Others had faced infertility. Some of these women were open about their regret; some found wisdom from acceptance of what is.
What should I call myself? Childless by circumstance, from being with a man who didn’t want children? Or by choice, because I chose him and never chose children? I decided it didn’t matter as long as I defined myself by what I had, rather than what I didn’t have.
I was like a woman who’d been thirsty for so long and she finally found water in the place she hadn’t been looking. A surprised relief filled me daily. Relief at no longer carrying the weight of resentment. Relief that the wanting was gone, and in its absence, joy was a frequent presence. The relief was most intense when I talked with women friends who were still wishing for a child.
The English friends, Jan and Alan, whose marriage we’d witnessed in Greece, had been trying for a child since not long after they married, and the story of that trying was present every time we visited them in London.
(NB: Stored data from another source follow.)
Relaxed structures from a DFT study of Zn on Ga's site at the I2 stacking fault on (0001) in GaN (P63mc)

They can include metastable forms and reference structures, such as a clean host or a free molecule. Learned potentials proposed many of the starting structures, and made any amorphous part.

A guest at one site (Ga119N120Zn, charge -1), relaxed in r2SCAN:
240
Lattice="9.551 -5.5143 0 0 11.0286 0 -1.5918 -0.9191 25.9299" pbc="T T T"
N 4.776 -2.757 1.945
N 7.96 -2.757 1.945
N 0.001 0 1.945
N 3.184 0 1.945
N 6.368 0 1.945
N 1.593 2.757 1.945
N 4.776 2.757 1.944
N 7.96 2.757 1.945
N 0.001 5.515 1.945
N 3.184 5.515 1.945
N 6.368 5.514 1.945
N 1.593 8.272 1.945
Ga 6.368 -3.676 2.589
Ga 1.593 -0.919 2.589
Ga 4.776 -0.919 2.589
Ga 7.96 -0.919 2.589
Ga 0.001 1.838 2.589
Ga 3.184 1.838 2.589
Ga 6.368 1.838 2.589
Ga 1.593 4.595 2.589
Ga 4.776 4.595 2.589
Ga 7.96 4.596 2.589
Ga 0.001 7.353 2.589
Ga 3.184 7.353 2.589
N 6.369 -3.676 4.536
N 1.593 -0.919 4.536
N 4.776 -0.919 4.537
N 7.96 -0.919 4.536
N 0.001 1.838 4.536
N 3.184 1.838 4.536
N 6.368 1.838 4.536
N 1.593 4.596 4.537
N 4.776 4.595 4.536
N 7.96 4.595 4.537
N 0.001 7.353 4.536
N 3.184 7.353 4.536
Ga 4.776 -2.757 5.184
Ga 7.96 -2.757 5.186
Ga 0.001 0 5.186
Ga 3.184 0 5.186
Ga 6.369 0 5.184
Ga 1.593 2.757 5.186
Ga 4.776 2.757 5.186
Ga 7.96 2.757 5.184
Ga 0 5.515 5.184
Ga 3.185 5.515 5.184
Ga 6.367 5.515 5.184
Ga 1.593 8.272 5.186
N 4.777 -2.759 7.128
N 7.96 -2.757 7.13
N 0 0 7.129
N 3.185 0 7.129
N 6.37 0.001 7.128
N 1.593 2.758 7.129
N 4.776 2.757 7.13
N 7.959 2.756 7.128
N -0.001 5.516 7.128
N 3.186 5.516 7.128
N 6.366 5.515 7.128
N 1.593 8.272 7.13
Ga 6.369 -3.676 7.782
Ga 1.593 -0.917 7.785
Ga 4.778 -0.92 7.778
Ga 7.961 -0.919 7.782
Ga 0.002 1.838 7.785
Ga 3.183 1.838 7.785
Ga 6.367 1.838 7.782
Ga 1.593 4.597 7.778
Ga 4.775 4.595 7.782
Ga 7.958 4.595 7.778
Ga 0.001 7.354 7.782
Ga 3.185 7.354 7.782
N 6.37 -3.678 9.726
N 1.593 -0.917 9.724
N 4.784 -0.923 9.714
N 7.963 -0.919 9.726
N 0.002 1.838 9.724
N 3.183 1.838 9.724
N 6.366 1.836 9.726
N 1.593 4.604 9.714
N 4.773 4.595 9.726
N 7.952 4.591 9.714
N 0 7.356 9.726
N 3.185 7.356 9.726
Ga 4.779 -2.755 10.374
Ga 7.965 -2.76 10.375
Ga -0.002 -0.001 10.388
Ga 3.187 -0.001 10.388
Ga 6.367 -0.003 10.374
Ga 1.593 2.761 10.388
Ga 4.771 2.754 10.375
Ga 7.957 2.76 10.374
Ga 0.004 5.516 10.374
Ga 3.181 5.516 10.374
Ga 6.369 5.511 10.374
Ga 1.593 8.278 10.375
N 4.784 -2.765 12.323
N 7.96 -2.757 12.323
N -0.055 -0.032 12.299
N 3.24 -0.032 12.299
N 6.379 -0.002 12.323
N 7.952 2.749 12.323
N 1.593 2.822 12.299
N 4.776 2.757 12.323
N -0.003 5.526 12.323
N 3.188 5.526 12.323
N 6.357 5.512 12.323
N 1.593 8.272 12.323
Ga 7.971 -4.605 12.955
Ga 3.188 -1.823 12.955
Ga 6.371 -1.839 12.959
Zn 1.593 0.919 12.963
Ga 4.765 0.909 12.955
Ga 7.96 0.919 12.962
Ga 0.015 3.672 12.955
Ga 3.17 3.672 12.955
Ga 6.365 3.675 12.959
Ga 1.593 6.437 12.959
Ga 4.776 6.434 12.962
Ga -0.003 9.205 12.955
N 7.958 -4.593 14.919
N 3.184 -1.841 14.919
N 6.367 -1.837 14.919
N 4.778 0.921 14.919
N 7.96 0.919 14.921
N -0.002 3.677 14.919
N 3.187 3.677 14.919
N 6.369 3.677 14.919
N 1.593 6.432 14.919
N 4.776 6.434 14.921
N 0.001 9.188 14.919
N 1.593 0.919 14.994
Ga 6.371 -3.677 15.552
Ga 1.593 -0.905 15.552
Ga 4.772 -0.916 15.551
Ga 7.962 -0.921 15.552
Ga 0.013 1.831 15.552
Ga 3.172 1.831 15.552
Ga 6.365 1.838 15.552
Ga 1.593 4.59 15.551
Ga 4.774 4.593 15.552
Ga 7.964 4.598 15.551
Ga 0.001 7.355 15.552
Ga 3.184 7.355 15.552
N 6.366 -3.675 17.513
N 1.593 -0.928 17.524
N 4.776 -0.919 17.513
N 7.959 -0.918 17.513
N -0.007 1.843 17.524
N 3.192 1.843 17.524
N 6.37 1.839 17.513
N 1.593 4.595 17.513
N 4.778 4.596 17.513
N 7.96 4.596 17.513
N 0 7.351 17.513
N 3.185 7.351 17.513
Ga 7.96 -4.594 18.146
Ga 3.184 -1.839 18.146
Ga 6.367 -1.837 18.143
Ga 1.593 0.919 18.132
Ga 4.777 0.92 18.146
Ga 7.96 0.919 18.144
Ga -0.001 3.676 18.146
Ga 3.186 3.676 18.146
Ga 6.369 3.677 18.143
Ga 1.593 6.432 18.143
Ga 4.776 6.434 18.144
Ga 0.002 9.19 18.146
N 7.958 -4.596 20.106
N 3.186 -1.839 20.106
N 6.369 -1.838 20.103
N 1.593 0.919 20.1
N 4.778 0.918 20.106
N 7.96 0.919 20.103
N 0.001 3.679 20.106
N 3.184 3.679 20.106
N 6.368 3.676 20.103
N 1.593 6.434 20.103
N 4.776 6.434 20.103
N -0.001 9.19 20.106
Ga 6.368 -3.676 20.737
Ga 1.593 -0.918 20.733
Ga 4.777 -0.919 20.738
Ga 7.96 -0.919 20.737
Ga 0.002 1.838 20.733
Ga 3.183 1.838 20.733
Ga 6.368 1.838 20.737
Ga 1.593 4.596 20.738
Ga 4.776 4.596 20.737
Ga 7.959 4.595 20.738
Ga 0.001 7.352 20.737
Ga 3.184 7.352 20.737
N 6.368 -3.676 22.694
N 1.593 -0.919 22.692
N 4.776 -0.919 22.694
N 7.959 -0.919 22.694
N 0.001 1.838 22.692
N 3.184 1.838 22.692
N 6.368 1.839 22.694
N 1.593 4.596 22.694
N 4.777 4.596 22.694
N 7.96 4.595 22.694
N 0.001 7.352 22.694
N 3.184 7.352 22.694
Ga 7.96 -4.595 23.329
Ga 3.184 -1.838 23.329
Ga 6.368 -1.838 23.331
Ga 1.593 0.919 23.328
Ga 4.776 0.92 23.329
Ga 7.96 0.919 23.331
Ga 0.001 3.676 23.329
Ga 3.184 3.676 23.329
Ga 6.368 3.676 23.331
Ga 1.593 6.433 23.331
Ga 4.776 6.434 23.331
Ga 0.001 9.191 23.329
N 7.96 -4.595 25.283
N 3.184 -1.838 25.283
N 6.368 -1.838 25.284
N 1.592 0.919 25.283
N 4.776 0.919 25.283
N 7.96 0.919 25.284
N 0.001 3.676 25.283
N 3.184 3.676 25.283
N 6.368 3.676 25.284
N 1.593 6.434 25.284
N 4.776 6.434 25.284
N 0.001 9.191 25.283
Ga 3.184 -3.676 25.924
Ga 6.368 -3.676 25.924
Ga -1.591 -0.919 25.924
Ga 1.593 -0.919 25.924
Ga 4.776 -0.919 25.924
Ga 0.001 1.838 25.924
Ga 3.184 1.838 25.924
Ga 6.368 1.838 25.924
Ga -1.591 4.595 25.924
Ga 1.592 4.595 25.924
Ga 4.776 4.595 25.924
Ga 0.001 7.353 25.924

A guest at one site (Ga119N120Zn, charge -1), relaxed in r2SCAN:
240
Lattice="9.551 -5.5143 0 0 11.0286 0 -1.5918 -0.9191 25.9299" pbc="T T T"
Ga 7.959 -2.757 -0.003
Ga 7.959 2.757 -0.003
Ga 6.367 5.514 -0.003
Ga 1.592 8.271 -0.003
N 4.775 -2.757 1.944
N 7.959 -2.757 1.944
N 0 0 1.944
N 3.184 0 1.944
N 6.367 0 1.944
N 1.592 2.757 1.944
N 4.776 2.757 1.944
N 7.959 2.757 1.944
N 0 5.514 1.944
N 3.184 5.514 1.944
N 6.367 5.514 1.944
N 1.592 8.271 1.944
Ga 6.367 -3.676 2.592
Ga 1.591 -0.919 2.593
Ga 4.776 -0.919 2.593
Ga 7.959 -0.919 2.593
Ga 0 1.837 2.593
Ga 3.184 1.838 2.592
Ga 6.367 1.838 2.593
Ga 1.592 4.595 2.593
Ga 4.775 4.595 2.593
Ga 7.96 4.595 2.593
Ga 0 7.352 2.592
Ga 3.184 7.352 2.593
N 6.366 -3.676 4.535
N 1.592 -0.919 4.537
N 4.776 -0.92 4.537
N 7.959 -0.918 4.537
N 0 1.838 4.537
N 3.185 1.839 4.535
N 6.366 1.838 4.537
N 1.592 4.596 4.537
N 4.775 4.594 4.537
N 7.959 4.595 4.537
N 0 7.351 4.535
N 3.185 7.352 4.537
Ga 4.775 -2.757 5.19
Ga 7.959 -2.758 5.188
Ga 0 0 5.196
Ga 3.184 0 5.188
Ga 6.367 0 5.189
Ga 1.592 2.757 5.188
Ga 4.775 2.757 5.19
Ga 7.96 2.757 5.188
Ga 0 5.514 5.19
Ga 3.184 5.514 5.189
Ga 6.367 5.515 5.188
Ga 1.591 8.271 5.188
N 4.774 -2.756 7.134
N 7.955 -2.756 7.126
N 0 0 7.132
N 3.187 0.003 7.126
N 6.367 0 7.132
N 1.596 2.759 7.126
N 4.778 2.758 7.134
N 7.96 2.753 7.126
N 0 5.512 7.134
N 3.184 5.514 7.132
N 6.364 5.517 7.126
N 1.591 8.267 7.126
Ga 6.369 -3.677 7.781
Ga 1.593 -0.92 7.797
Ga 4.773 -0.917 7.784
Ga 7.958 -0.922 7.784
Ga 0 1.839 7.797
Ga 3.182 1.837 7.781
Ga 6.37 1.839 7.784
Ga 1.593 4.592 7.784
Ga 4.778 4.597 7.784
Ga 7.958 4.594 7.797
Ga 0 7.354 7.781
Ga 3.181 7.353 7.784
N 6.367 -3.676 9.729
N 1.649 -0.952 9.707
N 4.787 -0.92 9.731
N 7.954 -0.909 9.731
N 3.184 1.838 9.729
N 6.361 1.829 9.731
N 0 1.904 9.707
N 1.597 4.605 9.731
N 4.764 4.594 9.731
N 7.902 4.562 9.706
N 3.19 7.343 9.731
N 0 7.352 9.729
Ga 4.777 -2.758 10.363
Ga 7.973 -2.762 10.36
Zn 0 0 10.376
Ga 3.173 -0.009 10.36
Ga 6.367 0 10.368
Ga 1.578 2.752 10.36
Ga 4.774 2.756 10.363
Ga 7.957 2.771 10.36
Ga 0 5.516 10.363
Ga 3.184 5.514 10.368
Ga 6.379 5.505 10.36
Ga 1.594 8.286 10.36
N 4.774 -2.756 12.323
N 7.956 -2.757 12.325
N 3.186 0.002 12.325
N 6.367 0 12.328
N 1.595 2.757 12.325
N 4.777 2.758 12.323
N 7.96 2.754 12.325
N 0 5.512 12.323
N 3.184 5.514 12.328
N 6.366 5.517 12.325
N 1.591 8.269 12.325
N 0 0 12.401
Ga 7.972 -4.603 12.958
Ga 3.179 -1.836 12.954
Ga 6.368 -1.841 12.956
Ga 1.579 0.912 12.958
Ga 4.773 0.919 12.956
Ga 7.961 0.921 12.956
Ga 0 3.67 12.954
Ga 3.183 3.674 12.956
Ga 6.372 3.679 12.954
Ga 1.59 6.435 12.956
Ga 4.778 6.433 12.956
Ga 0 9.205 12.958
N 7.951 -4.591 14.933
N 3.182 -1.838 14.918
N 6.365 -1.838 14.919
N 1.6 0.924 14.933
N 4.777 0.921 14.92
N 7.96 0.916 14.919
N 0 3.675 14.918
N 3.186 3.677 14.919
N 6.369 3.677 14.918
N 1.591 6.431 14.92
N 4.774 6.435 14.92
N 0 9.181 14.933
Ga 6.365 -3.675 15.557
Ga 1.589 -0.918 15.553
Ga 4.774 -0.918 15.552
Ga 7.959 -0.922 15.552
Ga 0 1.834 15.553
Ga 3.186 1.839 15.557
Ga 6.369 1.839 15.552
Ga 1.592 4.593 15.552
Ga 4.777 4.596 15.552
Ga 7.962 4.597 15.553
Ga 0 7.35 15.557
Ga 3.181 7.353 15.552
N 6.364 -3.675 17.516
N 1.592 -0.92 17.514
N 4.775 -0.918 17.512
N 7.959 -0.92 17.512
N 0 1.838 17.514
N 3.186 1.839 17.516
N 6.368 1.838 17.512
N 1.592 4.594 17.512
N 4.776 4.596 17.512
N 7.959 4.595 17.514
N 0 7.349 17.516
N 3.183 7.352 17.512
Ga 7.958 -4.595 18.144
Ga 3.183 -1.838 18.145
Ga 6.366 -1.838 18.146
Ga 1.592 0.919 18.144
Ga 4.777 0.919 18.146
Ga 7.959 0.918 18.146
Ga 0 3.675 18.145
Ga 3.185 3.677 18.146
Ga 6.368 3.676 18.145
Ga 1.592 6.432 18.146
Ga 4.774 6.434 18.146
Ga 0 9.189 18.144
N 7.959 -4.595 20.102
N 3.184 -1.839 20.102
N 6.367 -1.838 20.103
N 1.592 0.919 20.102
N 4.776 0.919 20.103
N 7.959 0.918 20.103
N 0 3.676 20.102
N 3.184 3.677 20.103
N 6.367 3.676 20.102
N 1.592 6.433 20.103
N 4.775 6.433 20.103
N 0 9.19 20.102
Ga 6.367 -3.676 20.738
Ga 1.592 -0.919 20.738
Ga 4.775 -0.919 20.739
Ga 7.959 -0.919 20.739
Ga 0 1.838 20.738
Ga 3.184 1.838 20.738
Ga 6.367 1.838 20.739
Ga 1.592 4.595 20.739
Ga 4.776 4.595 20.739
Ga 7.959 4.595 20.738
Ga 0 7.352 20.738
Ga 3.184 7.352 20.739
N 6.367 -3.676 22.692
N 1.592 -0.919 22.692
N 4.775 -0.919 22.692
N 7.959 -0.919 22.692
N 0 1.838 22.692
N 3.184 1.838 22.692
N 6.367 1.838 22.692
N 1.592 4.595 22.692
N 4.776 4.595 22.692
N 7.959 4.595 22.692
N 0 7.352 22.692
N 3.184 7.352 22.692
Ga 7.959 -4.595 23.332
Ga 3.183 -1.838 23.333
Ga 6.367 -1.838 23.333
Ga 1.592 0.919 23.332
Ga 4.776 0.919 23.333
Ga 7.959 0.919 23.333
Ga 0 3.676 23.333
Ga 3.184 3.676 23.333
Ga 6.368 3.676 23.333
Ga 1.592 6.433 23.333
Ga 4.776 6.433 23.333
Ga 0 9.19 23.332
N 7.959 -4.595 25.282
N 3.184 -1.838 25.283
N 6.367 -1.838 25.283
N 1.592 0.919 25.282
N 4.776 0.919 25.283
N 7.959 0.919 25.283
N 0 3.676 25.283
N 3.184 3.676 25.283
N 6.367 3.676 25.283
N 1.592 6.433 25.283
N 4.776 6.433 25.283
N 0 9.19 25.282
Ga 3.184 -3.676 25.927
Ga -1.592 -0.919 25.927
Ga 1.592 -0.919 25.927
Ga 4.775 -0.919 25.927
Ga 0 1.838 25.927
Ga 3.184 1.838 25.927
Ga -1.592 4.595 25.927
Ga 1.592 4.595 25.927

A guest at one site (Ga119N120Zn, charge -1), relaxed in r2SCAN:
240
Lattice="9.551 -5.5143 0 0 11.0286 0 -1.5918 -0.9191 25.9299" pbc="T T T"
N 4.776 -2.757 1.947
N 7.96 -2.757 1.947
N 0.001 0 1.947
N 3.184 0 1.946
N 6.368 0 1.946
N 1.592 2.757 1.946
N 4.776 2.757 1.945
N 7.96 2.757 1.946
N 0.001 5.514 1.947
N 3.184 5.514 1.946
N 6.368 5.514 1.946
N 1.592 8.271 1.947
Ga 6.368 -3.676 2.587
Ga 1.593 -0.919 2.587
Ga 4.776 -0.919 2.586
Ga 7.96 -0.919 2.587
Ga 0.001 1.838 2.587
Ga 3.184 1.838 2.586
Ga 6.368 1.838 2.586
Ga 1.593 4.595 2.586
Ga 4.776 4.595 2.586
Ga 7.96 4.595 2.587
Ga 0 7.352 2.587
Ga 3.184 7.352 2.587
N 6.368 -3.676 4.537
N 1.592 -0.919 4.537
N 4.776 -0.919 4.537
N 7.96 -0.919 4.538
N 0.001 1.838 4.537
N 3.184 1.838 4.537
N 6.368 1.838 4.537
N 1.593 4.595 4.537
N 4.776 4.595 4.537
N 7.96 4.595 4.537
N 0.001 7.352 4.537
N 3.184 7.353 4.538
Ga 4.776 -2.757 5.182
Ga 7.96 -2.757 5.182
Ga 0 0 5.182
Ga 3.184 0 5.182
Ga 6.368 0 5.182
Ga 1.593 2.757 5.182
Ga 4.776 2.757 5.182
Ga 7.96 2.757 5.182
Ga 0.001 5.514 5.182
Ga 3.184 5.514 5.182
Ga 6.368 5.514 5.182
Ga 1.592 8.272 5.182
N 4.777 -2.757 7.129
N 7.96 -2.758 7.129
N 0 0 7.129
N 3.184 0 7.129
N 6.368 0 7.129
N 1.593 2.757 7.129
N 4.776 2.757 7.129
N 7.96 2.757 7.129
N 0.001 5.515 7.129
N 3.184 5.515 7.129
N 6.367 5.515 7.129
N 1.592 8.272 7.129
Ga 6.368 -3.676 7.779
Ga 1.593 -0.919 7.778
Ga 4.776 -0.919 7.778
Ga 7.961 -0.92 7.777
Ga 0.001 1.838 7.778
Ga 3.184 1.838 7.778
Ga 6.368 1.838 7.778
Ga 1.593 4.595 7.778
Ga 4.776 4.595 7.778
Ga 7.959 4.595 7.777
Ga 0.001 7.352 7.779
Ga 3.184 7.354 7.777
N 6.368 -3.676 9.725
N 1.592 -0.919 9.722
N 4.776 -0.919 9.722
N 7.963 -0.921 9.721
N 0.001 1.838 9.722
N 3.184 1.838 9.722
N 6.368 1.838 9.722
N 1.593 4.595 9.722
N 4.776 4.595 9.722
N 7.957 4.594 9.721
N 0.001 7.352 9.725
N 3.184 7.356 9.721
Ga 4.776 -2.755 10.373
Ga 7.962 -2.758 10.373
Ga -0.002 -0.001 10.37
Ga 3.184 0.001 10.376
Ga 6.37 -0.001 10.37
Ga 1.594 2.756 10.376
Ga 4.775 2.756 10.376
Ga 7.958 2.756 10.373
Ga 0.002 5.513 10.373
Ga 3.184 5.517 10.37
Ga 6.366 5.513 10.373
Ga 1.593 8.273 10.373
N 4.777 -2.754 12.319
N 7.962 -2.759 12.319
N -0.007 -0.004 12.307
N 3.184 0.001 12.316
N 6.375 -0.004 12.307
N 1.594 2.757 12.316
N 4.775 2.757 12.316
N 7.958 2.755 12.319
N 0.004 5.513 12.319
N 3.184 5.523 12.307
N 6.365 5.513 12.319
N 1.592 8.274 12.319
Ga 7.96 -4.599 12.969
Ga 3.184 -1.831 12.971
Ga 6.371 -1.836 12.969
Ga 1.59 0.917 12.982
Ga 4.779 0.917 12.982
Ga 7.959 0.916 12.969
Ga 0.006 3.673 12.971
Ga 3.184 3.679 12.982
Ga 6.362 3.673 12.971
Ga 1.596 6.434 12.969
Ga 4.773 6.435 12.969
Ga -0.002 9.193 12.969
N 7.948 -4.598 14.918
N 3.184 -1.837 14.919
N 6.376 -1.847 14.918
N 1.536 0.886 14.893
N 4.833 0.886 14.893
N 7.971 0.916 14.918
N 0.002 3.676 14.919
N 3.184 3.741 14.893
N 6.367 3.676 14.919
N 1.589 6.445 14.918
N 4.779 6.445 14.918
N -0.008 9.182 14.918
Ga 6.368 -3.676 15.558
Ga 1.588 -0.904 15.551
Ga 4.78 -0.904 15.551
Ga 7.963 -0.921 15.556
Ga 0.011 1.827 15.551
Zn 3.184 1.838 15.557
Ga 6.357 1.827 15.551
Ga 1.607 4.591 15.551
Ga 4.761 4.592 15.551
Ga 7.957 4.593 15.556
Ga 0.001 7.352 15.558
Ga 3.184 7.356 15.556
N 6.368 -3.676 17.515
N 1.59 -0.92 17.513
N 4.778 -0.92 17.513
N 7.96 -0.92 17.513
N -0.002 1.837 17.513
N 6.37 1.837 17.513
N 1.592 4.598 17.513
N 4.776 4.598 17.513
N 7.959 4.595 17.513
N 0 7.352 17.515
N 3.184 7.353 17.513
N 3.184 1.838 17.585
Ga 7.962 -4.595 18.144
Ga 3.184 -1.833 18.141
Ga 6.366 -1.836 18.144
Ga 1.605 0.926 18.143
Ga 4.764 0.926 18.143
Ga 7.957 0.92 18.144
Ga 0.005 3.674 18.141
Ga 3.184 3.662 18.143
Ga 6.364 3.674 18.141
Ga 1.593 6.431 18.144
Ga 4.775 6.431 18.144
Ga 0.002 9.192 18.144
N 7.958 -4.596 20.105
N 3.184 -1.838 20.104
N 6.369 -1.839 20.105
N 1.585 0.915 20.116
N 4.784 0.915 20.116
N 7.961 0.918 20.105
N 0.001 3.676 20.104
N 3.184 3.685 20.116
N 6.367 3.676 20.104
N 1.592 6.435 20.105
N 4.776 6.435 20.105
N -0.001 9.189 20.105
Ga 6.368 -3.676 20.735
Ga 1.591 -0.919 20.737
Ga 4.777 -0.919 20.737
Ga 7.961 -0.92 20.735
Ga 0 1.837 20.737
Ga 3.184 1.838 20.724
Ga 6.368 1.837 20.737
Ga 1.593 4.596 20.737
Ga 4.775 4.596 20.737
Ga 7.959 4.595 20.735
Ga 0.001 7.352 20.735
Ga 3.184 7.354 20.735
N 6.368 -3.676 22.695
N 1.592 -0.921 22.698
N 4.776 -0.921 22.698
N 7.959 -0.919 22.695
N -0.001 1.839 22.698
N 3.184 1.838 22.692
N 6.37 1.839 22.698
N 1.591 4.596 22.698
N 4.778 4.596 22.698
N 7.96 4.595 22.695
N 0.001 7.352 22.695
N 3.184 7.352 22.695
Ga 7.96 -4.595 23.329
Ga 3.184 -1.839 23.33
Ga 6.368 -1.838 23.329
Ga 1.593 0.92 23.325
Ga 4.775 0.92 23.325
Ga 7.96 0.919 23.329
Ga 0 3.677 23.33
Ga 3.184 3.675 23.325
Ga 6.369 3.677 23.33
Ga 1.592 6.434 23.329
Ga 4.776 6.434 23.329
Ga 0 9.19 23.329
N 7.959 -4.596 25.286
N 3.184 -1.838 25.286
N 6.368 -1.838 25.286
N 1.592 0.919 25.284
N 4.776 0.919 25.284
N 7.96 0.919 25.286
N 0 3.676 25.286
N 3.184 3.676 25.284
N 6.368 3.676 25.286
N 1.593 6.434 25.286
N 4.776 6.434 25.286
N 0 9.19 25.286
Ga 3.184 -3.676 25.923
Ga 6.368 -3.676 25.923
Ga -1.591 -0.919 25.923
Ga 1.592 -0.919 25.922
Ga 4.776 -0.919 25.922
Ga 0.001 1.838 25.922
Ga 3.184 1.838 25.92
Ga 6.368 1.838 25.922
Ga -1.591 4.595 25.923
Ga 1.593 4.595 25.922
Ga 4.776 4.595 25.922
Ga 0.001 7.352 25.923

They tried the regular way, then fertility treatments, then adoption. Disappointments and delays became a part of their lives. They kept us updated on the progress, which sometimes didn’t seem like progress at all.
On one of our visits to London, after they’d started the adoption process, Jan and Alan showed us how they’d added on to their home to be ready for a possible little girl from China. Another bedroom and bathroom, a larger kitchen, a secret garden with a place to play in the trees and green.
They showed us how they’d made one of the three bedrooms into a child’s room. I admired the room politely. For Jan, this expansion was for just one thing: a home ready for her future child. But I was happiest that the addition to their house meant a guest room when we came to stay. And our own bathroom.
In the mornings, I went into the almost-empty bedroom meant for the little girl they hoped for. Jan kept the hair dryer there for us to share. I looked in the full-length mirror at the room behind me as I dried my hair. Pale green walls with pink border, white shelves holding dark-haired dolls. A few stuffed animals on the floor.
I felt a flash of sadness, and couldn’t tell if it was in me, or in this room. Jan had held her longing for so long, kept her heart around this possible child.
The sadness shifted away quickly and left behind a calm sense of relief. My old ache for a child was a memory in me. Like someone I’d once loved, now long gone, and that love was a memory too.